Once, we even had a contest to see who could eat their doughnut holes the fastest. That race ended with a quick-thinking customer's interlocked fingers around my stomach and a discharged doughnut hole snailing down the display case.
Later, I'd heard Wille's had moved to Jackson, and I wasn't sure what happened after that.
Then, last week, I found out that Wille's Bakery was opening again in Cape Girardeau, this time at 1215 Broadway in the old Patrick's Cleaners Building. The store is expected to open in March.
Leonard Wille, now 73, operated the Cape Girardeau bakery from 1973 until 1985 before moving it to Jackson. This time, his son, Ralph Wille, who also has been a baker his whole life, is running the bakery and his father will be helping out.
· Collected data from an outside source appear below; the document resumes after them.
- Ga3BaSi (I4mm): DFT (r2SCAN) E_f -0.41 eV atom⁻¹
- CaSrNa2Sb2 (P-4m2), 2 + 2 superlattice: DFT (r2SCAN) (remark: doubtful) electron effective mass m* 0.60 m0
- Zn4S2SeTe (I-4): DFT (r2SCAN) E_f -0.81 eV atom⁻¹
- Sn4Au4LaSr (P4mm), 1 + 1 superlattice: SCAN DOS near EF (about ±0.4 eV) 0.360 states/eV per atom
- cubic calcium metagermanate perovskite: AM05 (remark: doubtful: it includes the strain energy of another functional's geometry) E_f -2.20 eV atom⁻¹; vs measured: CaGeO3 (triclinic, P-1): formation enthalpy -2.6642 eV/atom (298 K)
- zinc blende ZnS: r²SCAN+D3(BJ) volume 19.3 A^3/atom; vs measured: volume 19.78 Å³/atom (diffraction)
- ZnHg3SeSTe2 (P3m1), 1 + 1 superlattice: DFT (r2SCAN) ρ_calc 7.169 g/cm^3, average nearest-neighbour interatomic distance 2.600 angstrom, a 4.379 angstrom, unit-cell edge length c 14.41 angstrom, average distance d_avg from S to the 4 nearest atoms 2.622 angstrom, average distance d_avg from Se to the 4 nearest atoms 2.637 angstrom
- SnHf3 (Pm-3n): hybrid DFT (HSE06) calculated bandgap energy 0.00 eV
- VSe2H, ultrathin sheet: HSE06+D3 electron affinity (EA) 3.98 eV
- Pt3Pd3Ta2Mg4 (Pmma), 2 + 2 superlattice: DFT (r2SCAN) volume 15.7 A^3/atom
- Cu2V5Ta5 (Pmma), 2 + 2 superlattice: hybrid DFT (HSE06) volume 15.2 A^3/atom
- SnVO4 (P-42_1m), 2 + 2 superlattice: TASK (remark: doubtful) electron effective mass m* 4.30 m0
- Ag4Si2TeSSe4 (Pmc2_1), 2 + 2 superlattice: hybrid DFT (HSE06) median optical transition energy 5.704 eV
- VWIr4 (P2/c), 2 + 2 superlattice: hybrid DFT (HSE06) volume 14.1 A^3/atom
- Ti2TaMoCu2 (P4mm), 1 + 1 superlattice: DFT-PBEsol DOS near EF (about ±0.4 eV) 0.737 states/eV per atom
- RuFeBa2O6 (Fm-3m): DFT (r2SCAN) largest atomic spin magnetic moment 4.002 Bohr magnetons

Computed values

r2SCAN+rVV10 gives the reaction O-H* + PH2(tBu) → O-PH(tBu)* + H2 (PH2(tBu) = (tert-butyl)phosphine) on methyl-terminated amorphous SiO2 with residual OH (2.8 Si-CH3 and 1.4 OH per nm²), a model of SiOCH (1.45 nm² cell) (remark: one patch of a glass that a learned potential made; the slab may have a lower form) a Bader charge on the reacting O atom in the transition state of -1.43 e and a Bader charge on the reacting P atom in the transition state of 1.39 e.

DFT results

When CaTl3Rb3Br8 in #166 is calculated with r2SCAN+rVV10, the E_form is -1.61 eV per atom.

When LaY5Mg6 in Cmmm is calculated with r2SCAN, the E_form is -0.11 eV per atom.

When Ti2HfSi2 in #127 is calculated with r2SCAN, the E_form is -0.78 eV per atom.

When Cs3Na2NpCl9 in P-3m1 is calculated with r2SCAN+rVV10, the E_form is -2.29 eV per atom.

We ran r2SCAN on CuFeSb in #129 and found that its E_form is 0.04 eV per atom.

We ran r2SCAN on RuNiLaSi2 in #119 and found that its E_form is -0.82 eV per atom.

When Ni2Fe7 in #164 is calculated with r2SCAN, the E_form is -0.04 eV per atom.

We ran r2SCAN on Pt2Pd6Ni in #12 and found that its E_form is -0.01 eV per atom.

When YMgCo in C2/m is calculated with r2SCAN, the E_form is -0.05 eV per atom.

When Rb2Te2O7 in Pbam is calculated with r2SCAN, the E_form is -1.35 eV per atom.

We ran r2SCAN+U on FeK3As2O6 in #164 and found that its E_form is -1.74 eV per atom.

When GdNaGe2O6 in #15 is calculated with r2SCAN, the E_form is -2.38 eV per atom.

We ran r2SCAN on Ga2NiMg in #63 and found that its E_form is -0.34 eV per atom.

When GaSc6As2S3 in #12 is calculated with r2SCAN, the E_form is -1.68 eV per atom.

When Ta4Ru5In in P4/mmm is calculated with r2SCAN, the E_form is -0.37 eV per atom.

When Li3Tl in Fm-3m is calculated with r2SCAN, the E_form is -0.26 eV per atom.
According to r2SCAN+U and HSE06, mozartite CaMnSiO₄(OH) has an ω_LO,max of 2620 1/cm.

According to r2SCAN+U+rVV10 and HSE06, MoCl₃ (P3̄1c, no. 163) has an ω_LO,max of 342 1/cm.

First-principles data

We ran RPBE//r²SCAN+rVV10 on WF6 adsorbed on bare TiN(100) surface (1.16 nm² cell) (remark: not checked against measurements) and found that its molecular E_ads, negative for exothermic adsorption is -1.33 eV.

When dicarbonyl(cyclopentadienyl)(ethyl)ruthenium adsorbed on a full inhibitor layer of (dimethylamino)trimethylsilane (bound by SiMe3(NMe2) + H* → SiC3H9* + C2H7N; 0.7 per nm²) on methylated amorphous SiO2 with 2.8 Si-CH3/nm² and 1.4 OH/nm² (model of SiOCH) (1.45 nm² cell) is calculated with HSE06-D3(BJ)//r²SCAN+rVV10 (remark: not checked against measurements; one patch of a glass that a learned potential made; the slab may have a lower form), the molecular E_ads, negative for exothermic adsorption is -0.70 eV.

When RuO4 adsorbed on a full inhibitor layer of isopropanol (bound by iPrOH → C3H7O* + ½ H2; 3.8 per nm²), less one molecule per cell, on clean Ru(0001) (1.57 nm² cell) is calculated with r²SCAN+rVV10 (remark: not checked against measurements), the molecular E_ads, negative for exothermic adsorption is -4.66 eV.

We ran r²SCAN+rVV10 on HfCl4 adsorbed on a full inhibitor layer of HCOOH (bound by HCOOH + NH2* → CHO2* + NH3; 4.3 per nm²) on amorphous Si3N4 with 4.3 NH2 and 4.3 NH per nm² (1.16 nm² cell) (remark: not checked against measurements; one patch of a glass that a learned potential made; the slab has a lower form) and found that its molecular E_ads, negative for exothermic adsorption is -1.64 eV.

We ran optB88-vdW//r²SCAN+rVV10 on bis(ethylcyclopentadienyl)ruthenium adsorbed on a full inhibitor layer of ethanol (bound by EtOH → C2H5O* + ½ H2; 4.7 per nm²) on clean Cu(111) (1.48 nm² cell) (remark: not checked against measurements) and found that its molecular E_ads, negative for exothermic adsorption is -0.75 eV.

When (cyclopentadienyl)tris(dimethylamido)hafnium adsorbed on a full inhibitor layer of ethanol (bound by EtOH + OH* → C2H5O* + H2O; 5.9 per nm²), less one molecule per cell, on amorphous HfO2 surface bearing 6.7 OH groups per nm² (1.19 nm² cell) is calculated with ωB97M-V//r²SCAN+rVV10 (remark: not checked against measurements; one patch of a glass that a learned potential made), the molecular E_ads, negative for exothermic adsorption is -1.08 eV.

We ran optB88-vdW//r²SCAN+rVV10 on 1-hexyne adsorbed on bare W(110) (1.13 nm² cell) (remark: not checked against measurements) and found that its molecular E_ads, negative for exothermic adsorption is -4.44 eV.

When MoO2Cl2 adsorbed on a full inhibitor layer of trichloro(propyl)silane (bound by Si(nPr)Cl3 + H* → SiC3H7Cl2* + HCl; 2.7 per nm²) on amorphous Al2O3 surface bearing 7.2 OH groups per nm² (1.11 nm² cell) is calculated with HSE06-D3(BJ)//r²SCAN+rVV10 (remark: not checked against measurements; one patch of a glass that a learned potential made; the slab has a lower form), the molecular E_ads, negative for exothermic adsorption is -0.89 eV.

When ordered Zr₀.₈Hf₀.₂O₂ [R3̄m] (at a pressure of 8 GPa) is calculated with SevenNet-l3i5 (machine-learned potential), the volume is 10.9 Å³ per atom.
When FeV2P2O10 [P21/c] is calculated with r²SCAN, the largest spin moment on one atom is 3.640 μB.
We ran GGA-PBE on ordered Zr₀.₅Ti₀.₅Si₂ [Amm2] (at a pressure of 4 GPa) and found that its density of states within about 0.2 eV of the Fermi level is 0.222 states/eV per atom.
We ran PET-MAD-S 1.6+D3(BJ) (machine-learned potential) on ordered P₂Se₀.₅S₂.₅ [Cm] (at a pressure of 0.5 GPa) and found that its volume is 20.1 Å³ per atom.
We ran r²SCAN0 on ZnIn2Se4 [Ama2] and found that its calculated band gap is 2.67 eV. Measurements on ZnIn2Se4 (phase not stated) find a band gap of 1.82 eV (one of three discrepant reported values).
We ran r²SCAN on Ag₃Cu₃Sn₂ [Pm] (biaxially strained by +1.6% in the (001) plane) and found that its volume is 16.7 Å³ per atom.
We ran DFT-LDA on Cs2Pb2Cl3Br3 [Cm] and found that its shortest distance from Cl to its first shell of neighbours is 2.762 Å and its longest distance from Cl to its first shell of neighbours is 2.842 Å.
When ordered Mg₀.₂₅Zn₀.₇₅O [Cm] is calculated with SevenNet-0 (machine-learned potential), the volume is 12.4 Å³ per atom.
We ran rev-vdW-DF2 on PbCdO2 [P4/nmm] and found that its calculated smallest direct gap is 1.673 eV.
We ran DFT-LDA on ordered MoS₁.₅Se₀.₅ [P3m1] ([112̄0], [0001] shear strain component = +2.4%) and found that its calculated band gap is 0.64 eV. Experiment gives MoS1.5Se0.5 (alloy, P63/mmc) an optical gap of 1.79 eV (1 layer, photoluminescence).
We ran DFT-LDA on ordered Cd₀.₅Hg₀.₅S₀.₇₅Se₀.₂₅ [P3m1] (biaxially strained by -1% in the (101̄0) plane) and found that its energy relative to the unstrained cell is 1.091 meV/atom and its mean in-plane stress, positive in tension is -0.698 GPa.
We ran SevenNet-0+D3(BJ) (machine-learned potential) on MoSSe [P6̄m2] (biaxially strained by +0.75% in the (0001) plane) and found that its volume is 18.8 Å³ per atom.
We ran GGA-PBE on Cs₂TlPb₃I₉ [P3̄m1] and found that its electron effective mass is 0.19 electron masses.
When InGa₂As₃ [Imm2] (biaxially strained by +1% in the (010) plane) is calculated with GGA-PBEsol (remark: without LO-TO splitting), the highest zone-center phonon is 253 cm⁻¹.
We ran GLLB-SC on SrZrO₃ [Cm] (same cell size and shape as CaZrO₃) and found that its electron effective mass is 1.46 electron masses.
When TaRu₂Ag [Fm3̄m] is calculated with SCAN, the density of states within about 0.2 eV of the Fermi level is 1.340 states/eV per atom and the mean Fermi velocity is 2.810 10⁵ m/s.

"Since high school, I haven't done anything else," Wille said. "I learned it all from Dad. We're just a couple of old scratch bakers."
The new bakery will have a drive-through and the doughnuts will be made from scratch as well as danish and some cakes. Unlike the olden days, the new Wille's won't make wedding cakes or bread.
"We're going to have to streamline things a little more," Wille said. "We can't get as big as we once did. I just want to stay leaner."
There will also be milk and coffee.
Wille said he was glad to be getting back to Cape Girardeau.
"Cape was good to us," he said. "We did really well when we were there."
But I wouldn't recommend eating those doughnut holes too quickly.